» Your assignment
Say whether each statement below agrees with the author biographies of Joe McKinney and Michael McCarty, answering yes or no and quoting the deciding words of the biographies exactly. 1. Joe McKinney has worked as a homicide detective. 2. Michael McCarty has been a professional writer since 1993. 3. Michael McCarty has won the Bram Stoker award three times.

» Text for analysis
● ● ● ● ● ● ●

Joe McKinney Interviews Michael McCarty




     Joe McKinney has been a patrol officer for the San Antonio Police Department, a homicide detective, a disaster mitigation specialist, a patrol commander, and a successful novelist. His books include the four part Dead World series (Dead City, Apocalypse Of The Dead, Flesh Eaters and Mutated), Quarantined, Inheritance, The Crossing: A Zombie Story and Dodging Bullets. His short fiction has been collected in The Red Empire and Other Stories and Dating in Dead World and Other Stories. For more information go to


(Joe McKinney)

Michael McCarty is a former stand-up comedian and musician, and has been a professional writer since 1983. The author of 35 books including Night Of The Scream Queen (with Linnea Quigley), I Kissed A Ghoul and Liquid Diet. He has also penned hundred of articles, short stories, poems, etc. He is a David R. Collins’ Literary Achievement Award winner from the Midwest Writing Center and a 3 times Bram Stoker Finalist. He lives in Rock Island, Illinois with his wife Cindy and pet rabbit Latte. For more information go to

MM & Bookrack 001

(Michael McCarty)

● ● ● ● ● ● ●

» Information provided
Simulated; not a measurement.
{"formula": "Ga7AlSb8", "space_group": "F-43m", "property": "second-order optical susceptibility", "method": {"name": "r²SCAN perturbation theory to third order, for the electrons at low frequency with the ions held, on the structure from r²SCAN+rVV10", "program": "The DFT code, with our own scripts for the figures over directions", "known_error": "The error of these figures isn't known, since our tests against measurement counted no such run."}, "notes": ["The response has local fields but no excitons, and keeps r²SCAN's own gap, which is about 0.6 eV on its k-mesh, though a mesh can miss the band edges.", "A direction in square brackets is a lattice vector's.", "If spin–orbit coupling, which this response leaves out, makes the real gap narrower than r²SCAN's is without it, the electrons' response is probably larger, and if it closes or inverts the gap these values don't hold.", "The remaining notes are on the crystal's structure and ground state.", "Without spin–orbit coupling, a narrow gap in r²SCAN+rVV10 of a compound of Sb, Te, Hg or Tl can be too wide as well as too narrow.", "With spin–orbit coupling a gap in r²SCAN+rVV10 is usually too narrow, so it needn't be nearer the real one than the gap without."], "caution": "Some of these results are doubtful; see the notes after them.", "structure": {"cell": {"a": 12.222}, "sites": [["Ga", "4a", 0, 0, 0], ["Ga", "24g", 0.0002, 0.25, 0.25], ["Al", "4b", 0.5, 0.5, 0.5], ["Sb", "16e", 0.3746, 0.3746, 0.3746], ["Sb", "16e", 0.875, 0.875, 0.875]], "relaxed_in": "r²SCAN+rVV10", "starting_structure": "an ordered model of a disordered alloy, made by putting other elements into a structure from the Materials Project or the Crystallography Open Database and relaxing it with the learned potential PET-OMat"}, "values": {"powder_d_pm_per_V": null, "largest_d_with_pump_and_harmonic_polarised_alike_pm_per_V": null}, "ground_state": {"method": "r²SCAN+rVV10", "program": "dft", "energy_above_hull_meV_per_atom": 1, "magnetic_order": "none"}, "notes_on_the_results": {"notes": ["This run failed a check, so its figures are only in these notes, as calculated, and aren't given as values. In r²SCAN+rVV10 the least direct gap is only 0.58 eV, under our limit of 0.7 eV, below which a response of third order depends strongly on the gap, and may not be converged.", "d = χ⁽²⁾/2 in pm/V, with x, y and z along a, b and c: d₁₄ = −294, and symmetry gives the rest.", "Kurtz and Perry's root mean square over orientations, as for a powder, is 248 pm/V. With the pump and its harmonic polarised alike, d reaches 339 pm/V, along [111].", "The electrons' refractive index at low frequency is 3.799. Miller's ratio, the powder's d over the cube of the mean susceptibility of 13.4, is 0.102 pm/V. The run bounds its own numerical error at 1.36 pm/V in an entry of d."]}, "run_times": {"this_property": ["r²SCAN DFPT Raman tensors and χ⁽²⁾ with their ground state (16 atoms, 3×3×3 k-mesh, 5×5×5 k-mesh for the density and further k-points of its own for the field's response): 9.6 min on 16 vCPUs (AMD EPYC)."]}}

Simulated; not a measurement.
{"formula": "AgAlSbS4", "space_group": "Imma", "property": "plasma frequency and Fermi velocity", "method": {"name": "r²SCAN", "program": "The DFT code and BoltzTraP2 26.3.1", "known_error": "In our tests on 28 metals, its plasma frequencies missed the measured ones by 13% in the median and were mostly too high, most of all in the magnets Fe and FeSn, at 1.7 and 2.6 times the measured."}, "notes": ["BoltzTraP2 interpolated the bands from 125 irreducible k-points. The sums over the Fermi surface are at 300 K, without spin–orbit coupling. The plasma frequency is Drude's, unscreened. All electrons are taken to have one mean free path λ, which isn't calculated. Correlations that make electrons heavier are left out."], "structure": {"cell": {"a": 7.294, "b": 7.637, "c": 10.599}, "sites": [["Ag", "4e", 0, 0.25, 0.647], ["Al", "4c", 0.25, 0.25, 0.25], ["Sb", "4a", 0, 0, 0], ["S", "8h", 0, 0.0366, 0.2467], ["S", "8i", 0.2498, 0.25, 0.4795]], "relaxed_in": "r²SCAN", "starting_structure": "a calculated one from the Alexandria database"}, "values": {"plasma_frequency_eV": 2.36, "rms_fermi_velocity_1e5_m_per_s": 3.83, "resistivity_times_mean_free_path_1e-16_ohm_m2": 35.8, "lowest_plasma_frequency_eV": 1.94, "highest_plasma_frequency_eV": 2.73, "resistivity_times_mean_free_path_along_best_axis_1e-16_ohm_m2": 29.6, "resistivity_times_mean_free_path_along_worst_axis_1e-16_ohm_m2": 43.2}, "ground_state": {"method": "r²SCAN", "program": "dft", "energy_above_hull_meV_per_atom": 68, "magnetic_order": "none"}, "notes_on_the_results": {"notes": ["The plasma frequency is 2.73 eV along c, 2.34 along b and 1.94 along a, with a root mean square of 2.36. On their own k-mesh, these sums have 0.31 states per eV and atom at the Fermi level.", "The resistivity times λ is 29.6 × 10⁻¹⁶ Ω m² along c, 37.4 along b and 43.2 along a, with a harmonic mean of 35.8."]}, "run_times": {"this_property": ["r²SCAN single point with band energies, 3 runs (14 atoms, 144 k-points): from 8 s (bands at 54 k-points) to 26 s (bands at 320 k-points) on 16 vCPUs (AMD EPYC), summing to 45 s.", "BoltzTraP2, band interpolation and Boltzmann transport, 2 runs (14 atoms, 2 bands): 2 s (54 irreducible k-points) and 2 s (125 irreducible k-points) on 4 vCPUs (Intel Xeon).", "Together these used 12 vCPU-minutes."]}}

● ● ● ● ● ● ●

» Response to this exercise
1. Yes: "a homicide detective"
2. No: "has been a professional writer since 1983"
3. No: "a 3 times Bram Stoker Finalist"